Borzou Daragahi, writing in Newsday (Dec. 30, 2003):

Painstakingly restored and maintained by successive Iranian governments since 1958, the citadel at Bam was one of the most important archaeological sites in Iran and a popular tourist attraction.

Its collapse in a powerful earthquake Friday dismayed archaeologists and conservation specialists, in particular.

"It's a cultural catastrophe," said Iraj Afshar Sistani, a Tehran historian and author. "This historical city constituted one of the wonders of Iran 's heritage."

Masserat Amir-Ebrahimi, a Tehran cultural expert, likened the loss of the citadel to the 2001 demolition of the giant Buddha statues in central Afghanistan by the hard-line Taliban regime.

The impressive reddish-gray castle compound, made of sun-dried mud bricks, palm-tree trunks and straw, was the greatest mud-brick structure in the world, dominating the Kavir Desert in southeast Iran , an arid and mountainous area near the Afghan and Pakistan borders. Tens of thousands of people visited each year, including one American who reportedly died in the quake.

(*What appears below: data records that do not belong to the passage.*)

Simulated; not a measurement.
{"formula": "Sc5Ga2As2", "space_group": "Cmce", "property": "a calculation that gave no result", "of": {"calculation": "magnetocrystalline anisotropy", "settings": {"functional": "r2SCAN", "self-consistent": false}}, "method": {"name": "magnetocrystalline anisotropy, for the crystal as relaxed in r²SCAN", "program": "dft"}, "caution": "The crystal's structure or ground state is in some doubt; see the notes after the results.", "structure": {"cell": {"a": 13.852, "b": 7.206, "c": 7.217}, "sites": [["Sc", "4a", 0, 0, 0], ["Sc", "16g", 0.1376, 0.1698, 0.3346], ["Ga", "8f", 0, 0.1264, 0.6259], ["As", "8d", 0.202, 0, 0]], "relaxed_in": "r²SCAN", "starting_structure": "a guess, made by putting other elements into another crystal's structure, and relaxing or resizing it with learned potentials"}, "ground_state": {"method": "r²SCAN", "program": "dft", "energy_above_hull_meV_per_atom": 0, "magnetic_order": "ferromagnetic", "kind_of_order_is_decided_in_this_method": false}, "notes_on_the_results": {"notes": ["The anisotropy is not settled, since the spins' response to spin–orbit coupling could not be solved.", "The remaining notes are on the crystal's structure and ground state.", "The magnetic order is undecided, since the lowest states are too close to rank with confidence. DFT often gives a metal weak moments that the real one lacks, so this one's may not be real."]}, "run_times": {"this_calculation": ["r²SCAN single point with force-theorem magnetic anisotropy, stopped by an error (18 atoms, 5×5×5 k-mesh, spin-polarised): 65 s on 16 vCPUs (AMD EPYC)."]}}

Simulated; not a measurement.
{"formula": "Fe6IrPt5", "space_group": "Immm", "property": "magnetocrystalline anisotropy and orbital moments", "method": {"name": "r²SCAN with spin–orbit coupling, by second variation with a local stand-in for r²SCAN's exchange–correlation kernel in the spins' response", "program": "dft", "known_error": "On 20 ferromagnetic metals in our tests, given their measured structures and orders, it had the measured easy direction for 15 and the anisotropy constant within a factor of two for 10, but another order can reverse its sign."}, "notes": ["Orbital moments are means over a site's atoms, within atomic spheres, in second variation, and positive where parallel to the atom's spin.", "With so heavy an element, second variation can be a third off a self-consistent result.", "The finest k-mesh has 8,640 points, with 99 empty bands and a smearing of 0.1 eV.", "The anisotropy is for 0 K, and includes the dipolar energy. We haven't tested the orbital moments against measurements.", "The remaining notes are on the crystal's structure and ground state.", "r²SCAN puts the magnetic metals Cr, Fe and Co too low in energy beside many of their compounds, so one that has been made can seem unstable, most of all where that element is among its competing phases.", "r²SCAN can give a metal moments that are too large, or that the real one lacks, and can choose the wrong order."], "values": {"anisotropy_constant_MJ_per_m3": 0.28, "anisotropy_energy_meV_per_magnetic_atom": 0.049, "easy_axis": "a", "hard_axis": "b", "direction_is_clear_of_the_k_point_error": true, "orbital_moments_μB": {"spins along a": {"Fe1": 0.056, "Fe2": 0.064}, "spins along c": {"Fe1": 0.074, "Fe2": 0.055}}}, "structure": {"cell": {"a": 3.927, "b": 7.166, "c": 11.784}, "sites": [["Fe", "4g", 0, 0.2451, 0], ["Fe", "8l", 0, 0.2524, 0.3346], ["Ir", "2b", 0, 0.5, 0.5], ["Pt", "2c", 0.5, 0.5, 0], ["Pt", "4i", 0, 0, 0.167], ["Pt", "4j", 0.5, 0, 0.3339]], "relaxed_in": "r²SCAN", "starting_structure": "a calculated one from the Alexandria database"}, "ground_state": {"method": "r²SCAN", "program": "dft", "energy_above_hull_meV_per_atom": 13, "magnetic_order": "antiferromagnetic"}, "notes_on_the_results": {"notes": ["In the calculated order, spins are opposed in all of the Fe1–Fe2 pairs at 2.77 Å and in all of the Fe2–Fe2 pairs at 2.80 Å. An element's sites are numbered as they come in the structure. The real crystal's pattern can be another.", "Spin–orbit coupling is added to the collinear state by second variation. In r²SCAN the spin moments within atomic spheres are Fe1 ±3.32, Fe2 ±3.33 μB.", "The easiest direction is a. Spins along c cost 0.049 meV per magnetic atom more, and along b, the hardest, 2.393. The barrier between the first two is K = 0.28 MJ/m³, to within about 0.09 from the k-points and their smearing.", "In meV per magnetic atom, the energy along c less that along a is made of +0.049 from spin–orbit coupling in second variation and +0.000 from the dipolar fields of every atom's moment (without a sample's shape). Half the change in each element's spin–orbit energy is Fe +0.002, Ir +0.115, Pt −0.068. That splits what two elements cause together equally between them, and would add up to the first part if second order were exact."]}, "run_times": {"this_property": ["r²SCAN single point with force-theorem magnetic anisotropy, 3 runs (12 atoms, 320 k-points, spin-polarised): from 1.8 min to 56 min (8,640-point k-mesh for the non-self-consistent bands) on 16 vCPUs (AMD EPYC), summing to 63 min.", "pymatgen, Ewald sums of magnetic dipoles: 1 s on 4 vCPUs (AMD EPYC).", "Together these used 17 vCPU-hours."]}}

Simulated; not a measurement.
{"formula": "Sc3Al3C2O5", "space_group": "P6_3/mmc", "property": "Bader charges", "method": {"name": "r²SCAN, with Bader's analysis of the density", "program": "our DFT code", "known_error": "In our tests on over 100 crystals, our DFT code's and VASP's mean charges of an element differed by 0.01 e in the median, and by about 0.3 e at most, in perchlorates, where our DFT code's match a calculation with all the electrons."}, "notes": ["Sites are numbered by element in the order of the structure's list, and are given only where an element's atoms differ by 0.05 e or more.", "A Bader charge is not an oxidation state: in a salt it's usually smaller, and in an alloy it also counts how the atoms share the space.", "Our own script averages the atoms' charges, and gives any maximum of the density on a bond between two like atoms of a non-metal or metalloid to those atoms."], "values": {"mean_charges_e": {"Sc": 2.01, "Al": 2.46, "C": -2.81, "O": -1.56}, "charges_of_unlike_sites_e": {"Sc1": 1.78, "Sc2": 2.12, "Al1": 2.58, "Al2": 2.4, "O1": -1.71, "O2": -1.5, "O3": -1.54}, "mean_basin_volumes_Å3": {"Sc": 8.6, "Al": 3.9, "C": 19.3, "O": 13.7}}, "structure": {"cell": {"a": 3.253, "c": 31.527}, "sites": [["Sc", "2a", 0, 0, 0], ["Sc", "4f", "1/3", "2/3", 0.1596], ["Al", "2b", 0, 0, 0.25], ["Al", "4f", "1/3", "2/3", 0.5692], ["C", "4f", "1/3", "2/3", 0.0464], ["O", "2c", "1/3", "2/3", 0.25], ["O", "4e", 0, 0, 0.1912], ["O", "4f", "1/3", "2/3", 0.6277]], "relaxed_in": "r²SCAN", "starting_structure": "a calculated one from the Materials Project"}, "ground_state": {"method": "r²SCAN", "program": "our DFT code", "energy_above_hull_meV_per_atom": 20, "magnetic_order": "none"}, "notes_on_the_results": {"notes": ["The remaining notes are on the crystal's structure and ground state.", "At its size, the gap in r²SCAN is typically 20 to 40% too narrow, by our tests, and can be under half the real one."]}, "run_times": {"this_property": ["Our DFT code, r²SCAN single point with Bader charges (26 atoms, 288 k-points): 15 s on 16 vCPUs (AMD EPYC)."]}}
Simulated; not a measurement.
{"formula": "NaLiHSiB3O8", "space_group": "P2_1/c", "property": "the elastic constants, and the bulk, shear and Young's moduli", "method": {"name": "small strains, starting from the crystal as relaxed in r²SCAN", "program": "our DFT code", "run_in": "r²SCAN", "as_run": ["Our DFT code strained the relaxed crystal, in r²SCAN."], "in_general": "The cell is strained slightly along each independent direction, its atoms are relaxed, and the elastic constants are read from the stresses, in the ground state's own method and magnetic order. The moduli are Hill's means for a dense polycrystal at 0 K. They say how a perfect crystal gives at first, and nothing of when it yields or breaks. Our DFT code, VASP or ABINIT gives the forces and stresses, and our own scripts fit the constants to them. Outside our DFT code they also relax the atoms, and they correct VASP's stress for its cutoff."}, "notes": ["Our DFT code strained the relaxed crystal, in r²SCAN."], "structure": {"cell": {"a": 6.743, "b": 13.808, "c": 7.671, "beta": 124.17}, "sites": [["Na", "4e", 0.028, 0.0081, 0.2451], ["Li", "4e", 0.4587, 0.1994, 0.1296], ["H", "4e", 0.3108, 0.6146, 0.0522], ["Si", "4e", 0.0429, 0.7477, 0.706], ["B", "4e", 0.233, 0.1514, 0.6864], ["B", "4e", 0.3181, 0.6502, 0.5813], ["B", "4e", 0.464, 0.0055, 0.7155], ["O", "4e", 0.029, 0.1536, 0.7101], ["O", "4e", 0.1239, 0.6581, 0.3581], ["O", "4e", 0.1868, 0.222, 0.5235], ["O", "4e", 0.248, 0.0513, 0.6206], ["O", "4e", 0.2743, 0.7159, 0.7069], ["O", "4e", 0.3184, 0.5467, 0.644], ["O", "4e", 0.4537, 0.1734, 0.8844], ["O", "4e", 0.4679, 0.591, 0.1645]], "relaxed_in": "r²SCAN", "starting_structure": "a measured one from the Crystallography Open Database"}, "values": {"bulk_modulus_in_GPa": 58, "shear_modulus_in_GPa": 38, "Young's_modulus_in_GPa": 93}, "notes_on_the_results": {"notes": ["Elastic constants in GPa (atoms relaxed under strains of about 1%, x along a and y in the plane of a and b): C₁₁ = 125, C₁₂ = 28.0, C₁₃ = 11.2, C₂₂ = 109, C₂₃ = 42.5, C₃₃ = 131, C₄₄ = 33.8, C₅₅ = 44.5, C₆₆ = 30.0, C₁₅ = 5.5, C₂₅ = 3.8, C₃₅ = 16.6, C₄₆ = 12.5.", "A polycrystal, by Hill's mean: bulk modulus 57.8 GPa, shear modulus 37.7 GPa, Young's modulus 92.8 GPa, Poisson's ratio 0.23."]}, "run_times": {"this_calculation": ["Our DFT code, r²SCAN relaxation in a fixed cell for the elastic constants, 9 runs (60 atoms, 40 k-points): from 28 s (4 steps) to 3.6 min (6 steps) on 16 vCPUs, summing to 13 min."]}}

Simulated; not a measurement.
{"formula": "LaRu2RhGa4", "space_group": "R-3m", "property": "Mössbauer parameters", "of": {"nucleus": "99Ru"}, "method": {"name": "r²SCAN", "program": "dft", "known_error": "In our tests its isomer shifts missed 11 measured ones by 0.06 mm/s on average, of a range of 1.9."}, "notes": ["The parameters are for atoms at rest. Velocities are for the γ ray of 89.4 keV. The coupling is eQVzz, for the excited level's tabulated quadrupole moment Q of +231 mb (Stone, IAEA, INDC(NDS)-0833, 2021).", "The isomer shift is against Ru metal, from the density at the nucleus by a straight line that is fitted to the measured shifts of 11 sites. Four of those are complex ions, which we calculated in salts of our own choice. We haven't compared this nucleus's calculated couplings with measured ones."], "structure": {"cell": {"a": 4.232, "c": 26.767}, "sites": [["La", "3a", 0, 0, 0], ["Ru", "6c", 0, 0, 0.2318], ["Rh", "3b", 0, 0, 0.5], ["Ga", "6c", 0, 0, 0.1322], ["Ga", "6c", 0, 0, 0.4065]], "relaxed_in": "r²SCAN", "starting_structure": "a calculated one from the Alexandria database"}, "values": {"sites": {"Ru": {"isomer_shift_mm_per_s": -0.5, "quadrupole_coupling_mm_per_s": 0.09, "Vzz_1e21_V_per_m2": 1.11, "asymmetry": 0, "Vzz_axis": "along c (towards a neighbouring Ga)"}}}, "ground_state": {"method": "r²SCAN", "program": "dft", "energy_above_hull_meV_per_atom": 88, "magnetic_order": "none"}, "notes_on_the_results": {"notes": ["By Löwdin's projections, Ru's d orbitals hold 7.54 electrons, and dxy + dx²−y² − (dxz + dyz)/2 − dz² is +0.05, with z along the axis of Vzz. These counts move charge from anions to cations, so they compare only between sites with like neighbours, and to about 0.03 electron. A positive imbalance makes Vzz more positive, but uneven p orbitals, which aren't counted, often outweigh it."]}, "run_times": {"this_property": ["r²SCAN single point with electric field gradients (8 atoms, 3,267 k-points): 17 s on 16 vCPUs (AMD EPYC).", "r²SCAN single point with electric field gradients (8 atoms, 1,350 k-points): 33 s on 4 vCPUs (Intel Xeon).", "r²SCAN single point (8 atoms, 722 k-points): 30 s on 4 vCPUs (Intel Xeon).", "Together these used 8.7 vCPU-minutes."]}}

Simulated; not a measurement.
{"formula": "C3H8ON2", "space_group": "Fdd2", "property": "spin–orbit splittings at the band edges", "method": {"name": "r²SCAN with spin–orbit coupling", "program": "dft", "known_error": "In our tests on 11 semiconductors with no atom heavier than tellurium, r²SCAN's split-off energies were typically 5% under the measured ones (in Carrier and Wei, arXiv:cond-mat/0403409), while its gaps are usually too narrow, and its spin splittings have had only one test against measurement (Sakano et al., arXiv:1205.3005)."}, "notes": ["The bands, and so the gap, were made self-consistent with spin–orbit coupling, with no atom moved.", "Coordinates of k are in the reciprocal axes of the conventional cell.", "The remaining notes are on the crystal's structure and ground state.", "In a crystal of molecules, the gap in r²SCAN+rVV10 was typically 35 to 45% narrower than by G₀W₀ in our tests."], "values": {"r²SCAN_gap_without_the_coupling_eV": 4.91, "r²SCAN_gap_with_the_coupling_eV": 4.91, "valence_top_at": "near k = (0, 0.75, 0)", "conduction_bottom_at": "Γ", "valence_spin_splitting_meV": 0, "conduction_spin_splitting_meV": 0, "conduction_spin_splitting_coefficient_α_eV_Å": "under 0.05"}, "structure": {"cell": {"a": 11.108, "b": 18.712, "c": 4.535}, "sites": [["C", "8a", 0, 0, 0], ["C", "16b", 0.0701, 0.1755, 0.2701], ["H", "16b", -0.0005, 0.1639, 0.4302], ["H", "16b", 0.0288, 0.2025, 0.0825], ["H", "16b", 0.0807, 0.4698, 0.8811], ["H", "16b", 0.1083, 0.1248, 0.1943], ["O", "8a", 0, 0, 0.7248], ["N", "16b", 0.0911, 0.4709, 0.6584]], "relaxed_in": "r²SCAN+rVV10", "starting_structure": "a measured one from the Crystallography Open Database"}, "ground_state": {"method": "r²SCAN+rVV10", "program": "dft", "energy_above_hull_meV_per_atom": 96, "magnetic_order": "none"}, "notes_on_the_results": {"notes": ["Without the coupling, neither edge is a threefold level that lies clear of the other bands, so no split-off energy is given.", "Spins at the valence edge: the band's two branches lie within 1 meV of each other. The edge lies 0.084 Å⁻¹ from the zone-boundary point k = (0, 1, 0), where time reversal makes them meet, and 6.4 meV higher than the band there. That is more than the splitting, so the edge has been moved by something else, and no Rashba coefficient describes it.", "Spins at the conduction edge: the band's two branches lie within 1 meV of each other. Near Γ they have no splitting that is linear in k, or one with a coefficient under 0.05 eV Å.", "The remaining notes are on the crystal's structure and ground state.", "Its volume ends 8% smaller than in the measured structure from which it began. The calculation leaves out thermal and zero-point expansion.", "Another structure of this formula, one from the Materials Project in space group P2_1/c, made of separate C₃H₈ON₂ molecules whose atoms are bonded differently, lies 8 meV per atom below the crystal."]}, "run_times": {"this_property": ["r²SCAN single point (28 atoms, 48 k-points): 8 s on 4 vCPUs (AMD EPYC).", "r²SCAN single point (28 atoms, 160 k-points): 9 s on 16 vCPUs (AMD EPYC).", "r²SCAN single point with band energies (28 atoms, 48 k-points, bands at 60 k-points): 8 s on 16 vCPUs (AMD EPYC).", "r²SCAN single point with band energies, 2 runs (28 atoms, 48 k-points): 10 s (bands at 8 k-points) and 12 s (bands at 12 k-points) on 4 vCPUs (Intel Xeon).", "r²SCAN+SOC single point with band energies (28 atoms, 48 k-points, with a search for the band edges): 2.0 min on 16 vCPUs (Intel Xeon).", "Together these used 39 vCPU-minutes."]}}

At least 2,000 years old, the citadel of Bam has been subject to countless invasions during its history and was completely sacked on several occasions.

Part of a major trade route, Bam became one of the first places in Iran to adopt Islam. Its Zoroastrian inhabitants built the first mosques found in Iran , said Bernard Hourcade, a geographer and Iran specialist at Paris ' National Research Center .

The citadel was abandoned by its inhabitants in 1722 following an Afghan invasion of Iran . It was thus spared the burdens of modernization and preserved as an archaeological treasure.

"It's like a city frozen in time that gives the perfect picture of ancient cities of the old Iranian plateau," said Remy Boucharlat, an archaeologist at the University of Lyon, France, specializing in Iran.

Spread out over four square miles, the old city of Bam was perched on a 200-foot-high rock and dominated by 38 towers, some rising as high as 120 feet. Four walls protected the city from potential invaders.

Bam was a perfectly preserved specimen of an ancient fortress city, Boucharlat said. It included high walls, residential quarters and administrative buildings on a natural hill, streets, several mosques, bathhouses and windtowers.

"In short," Boucharlat said, "it's a true lesson in architecture."

Over the past two decades, the oasis town that developed around the ancient citadel has struggled to house and employ a new generation of young Iranians, and its identity as an archaeological city has been partly eclipsed by a growth in manufacturing jobs and a plan to turn the area into a tax-free trade zone to lure foreign investment. Daewoo, a Korean car manufacturer, has set up a car-seat factory there.

Migrant workers from the countryside and from Afghanistan flocked to the city, boosting the population of the sleepy village - which had no more than 13,000 inhabitants during its medieval peak - to nearly 80,000 in the city and 100,000 in the outlying areas.

With the ancient citadel leveled, global cultural experts have already begun planning for its possible restoration.